If a reconnect is needed, the command that fails because of a close control connection is "stashed". queued, pushed, whatever you want to call it. On successful reconnect, the command environment is restored and then the stashed command is attempted again. You should see this in the log.

Unless you post a complete log, this is all I can do at this moment given the available information. But maybe we can go step by step...

Adhara3 commented 2 months ago

Hi,

first of all, thanks a lot for the reply. I understand that the provided logs are not detailed, but this is all I've got at the moment.

A bit of context now. The server is on an embedded custom system (i do NOT own) and it is very fragile so I have a client pool to avoid spawning to many connections. The GUIDs you see in the logs are identifying such pooled clients. 09-18 19:46:57.162 DEBUG FtpLogger Using client 119a61a653d84b53a8d6b16083bd4c20

Clients are removed from the pool after 30 seconds of inactivity. I usually have 1, max 2 clients active in the pool. What happens here is that one of them is basically stuck, every request is failing but being the only one in the pool I'm screwed (I will add a policy that a client is removed from the pool after N consecutive failures). So logs are are not redacted, there is nothing else going on, those are the successive calls to the same client I'm talking about and they all fail.

I use a client mainly to:

send custom periodic commands (e.g status)
request FileList and download file (this happens every N minutes, so quite rare)

09-18 19:46:57.162 DEBUG FtpLogger Response: 20 Daq FTP Server ready. 
09-18 19:46:57.162 INFO  FtpLogger Response: 530 Please login with USER and PASS. [<1ms]

This is exacly how it appears in the log. Other occurrences in the log of the Daq FTP Server ready do return 220. Could it be that we lost a byte in the reading buffer? (just wondering, it could be that the server returned the wrong code)

3. I don't know this server. Some servers, after repeated unsuccessful attempts (whoever is at fault) will block an IP address for a while as protection against attacks

It could be, however while the above client was failing there was a second one that sometimes got created and added to the pool and was working fine, this is why it looks like the issue is in the state of the failing client.

I posted this request just to see if something obvious could come to your mind. I am aware that the provided information are not detailed, unfortunately as a user/client I'm also on the blind side.

Thanks anyway! A

FanDjango commented 2 months ago

Could it be that we lost a byte in the reading buffer? (just wondering, it could be that the server returned the wrong code)

That would be a possibility, definitely, especially because of this sequence, which is difficult to understand with so small context:

09-18 19:46:57.162 INFO  FtpLogger Command:  *************** 
09-18 19:46:57.162 DEBUG FtpLogger Waiting for response to: ***************  
09-18 19:46:57.162 DEBUG FtpLogger Response: 20 Daq FTP Server ready.

▶ [EXERCISE A]: Decide whether each of these statements agrees with the forum thread on the failing FTP client, answering yes or no and quoting the deciding words exactly: (i) Adhara3 owns the embedded custom system on which the server runs. (ii) Clients leave the pool after 30 seconds of inactivity. (iii) The file list is requested and a file downloaded very often.
▶ [EXERCISE B]: According to the forum thread on the failing FTP client, what do the GUIDs seen in the logs identify?
▶ [EXERCISE C]: List all the different numeric codes that the forum thread on the failing FTP client shows or mentions as returned by the server, giving each code once.

▶ [SUPPLIED DATA]:
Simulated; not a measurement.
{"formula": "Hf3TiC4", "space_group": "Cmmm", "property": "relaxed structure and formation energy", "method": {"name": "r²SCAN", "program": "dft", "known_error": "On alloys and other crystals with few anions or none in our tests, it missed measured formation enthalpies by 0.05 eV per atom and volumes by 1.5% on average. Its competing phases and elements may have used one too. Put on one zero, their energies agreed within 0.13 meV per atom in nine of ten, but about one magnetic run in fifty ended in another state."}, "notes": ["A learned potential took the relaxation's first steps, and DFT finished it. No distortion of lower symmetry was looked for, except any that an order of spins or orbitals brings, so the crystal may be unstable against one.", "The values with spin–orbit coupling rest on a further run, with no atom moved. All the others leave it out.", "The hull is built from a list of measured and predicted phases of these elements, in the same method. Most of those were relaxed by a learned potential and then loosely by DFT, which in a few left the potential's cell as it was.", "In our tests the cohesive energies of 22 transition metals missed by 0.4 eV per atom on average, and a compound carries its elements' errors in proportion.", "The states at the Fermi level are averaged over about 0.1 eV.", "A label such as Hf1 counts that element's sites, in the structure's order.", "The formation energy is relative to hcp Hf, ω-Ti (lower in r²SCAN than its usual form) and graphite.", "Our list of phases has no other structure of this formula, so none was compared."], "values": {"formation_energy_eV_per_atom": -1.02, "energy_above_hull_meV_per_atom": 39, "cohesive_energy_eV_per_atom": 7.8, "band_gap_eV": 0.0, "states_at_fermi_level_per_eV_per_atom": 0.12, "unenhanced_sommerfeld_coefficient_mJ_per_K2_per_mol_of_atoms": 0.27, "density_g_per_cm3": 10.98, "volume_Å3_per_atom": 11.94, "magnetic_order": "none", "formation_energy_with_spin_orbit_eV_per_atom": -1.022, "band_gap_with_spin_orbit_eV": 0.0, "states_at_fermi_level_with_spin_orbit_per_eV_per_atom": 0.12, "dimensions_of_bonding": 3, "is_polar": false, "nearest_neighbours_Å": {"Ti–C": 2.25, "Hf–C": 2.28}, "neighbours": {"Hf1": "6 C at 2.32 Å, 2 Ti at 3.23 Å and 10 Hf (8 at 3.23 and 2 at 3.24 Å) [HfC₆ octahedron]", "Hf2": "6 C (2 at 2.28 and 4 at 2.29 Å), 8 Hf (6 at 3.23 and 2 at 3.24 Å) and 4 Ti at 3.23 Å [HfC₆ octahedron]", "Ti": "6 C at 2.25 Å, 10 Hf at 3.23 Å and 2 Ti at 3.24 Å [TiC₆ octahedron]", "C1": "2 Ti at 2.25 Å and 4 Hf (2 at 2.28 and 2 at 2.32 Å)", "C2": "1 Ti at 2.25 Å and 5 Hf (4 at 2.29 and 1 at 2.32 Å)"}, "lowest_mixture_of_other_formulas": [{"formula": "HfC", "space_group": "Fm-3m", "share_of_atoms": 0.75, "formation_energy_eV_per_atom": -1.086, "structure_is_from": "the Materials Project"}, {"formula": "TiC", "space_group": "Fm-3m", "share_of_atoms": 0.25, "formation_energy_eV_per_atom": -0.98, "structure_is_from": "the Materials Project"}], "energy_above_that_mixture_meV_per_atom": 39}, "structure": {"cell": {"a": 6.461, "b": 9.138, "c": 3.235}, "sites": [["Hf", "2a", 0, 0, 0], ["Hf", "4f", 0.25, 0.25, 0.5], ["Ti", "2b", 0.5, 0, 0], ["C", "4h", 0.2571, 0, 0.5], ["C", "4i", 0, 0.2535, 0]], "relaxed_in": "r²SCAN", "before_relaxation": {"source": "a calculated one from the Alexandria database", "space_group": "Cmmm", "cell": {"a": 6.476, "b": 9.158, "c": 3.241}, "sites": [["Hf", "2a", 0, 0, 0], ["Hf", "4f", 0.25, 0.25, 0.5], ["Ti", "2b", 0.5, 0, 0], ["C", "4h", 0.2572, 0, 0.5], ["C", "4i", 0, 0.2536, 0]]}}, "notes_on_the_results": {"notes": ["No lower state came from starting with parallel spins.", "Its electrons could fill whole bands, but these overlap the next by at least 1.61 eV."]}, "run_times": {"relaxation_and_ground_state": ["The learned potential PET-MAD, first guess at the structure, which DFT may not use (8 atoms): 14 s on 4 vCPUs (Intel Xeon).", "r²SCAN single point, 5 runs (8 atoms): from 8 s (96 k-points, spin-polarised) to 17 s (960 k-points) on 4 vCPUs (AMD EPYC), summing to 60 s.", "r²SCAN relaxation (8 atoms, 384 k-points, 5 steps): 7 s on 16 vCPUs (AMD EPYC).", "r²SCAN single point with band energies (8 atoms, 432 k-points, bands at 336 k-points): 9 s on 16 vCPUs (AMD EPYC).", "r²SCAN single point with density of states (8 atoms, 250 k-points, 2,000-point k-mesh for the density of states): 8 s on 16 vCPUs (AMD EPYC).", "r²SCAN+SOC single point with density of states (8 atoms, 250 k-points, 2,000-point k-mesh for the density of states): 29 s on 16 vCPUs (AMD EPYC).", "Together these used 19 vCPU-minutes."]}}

▶ [FINAL ANSWER A]:
(i) No: "The server is on an embedded custom system (i do NOT own)".
(ii) Yes: "Clients are removed from the pool after 30 seconds of inactivity."
(iii) No: "this happens every N minutes, so quite rare".

▶ [FINAL ANSWER B]: The pooled clients.

▶ [FINAL ANSWER C]:
- 20
- 530
- 220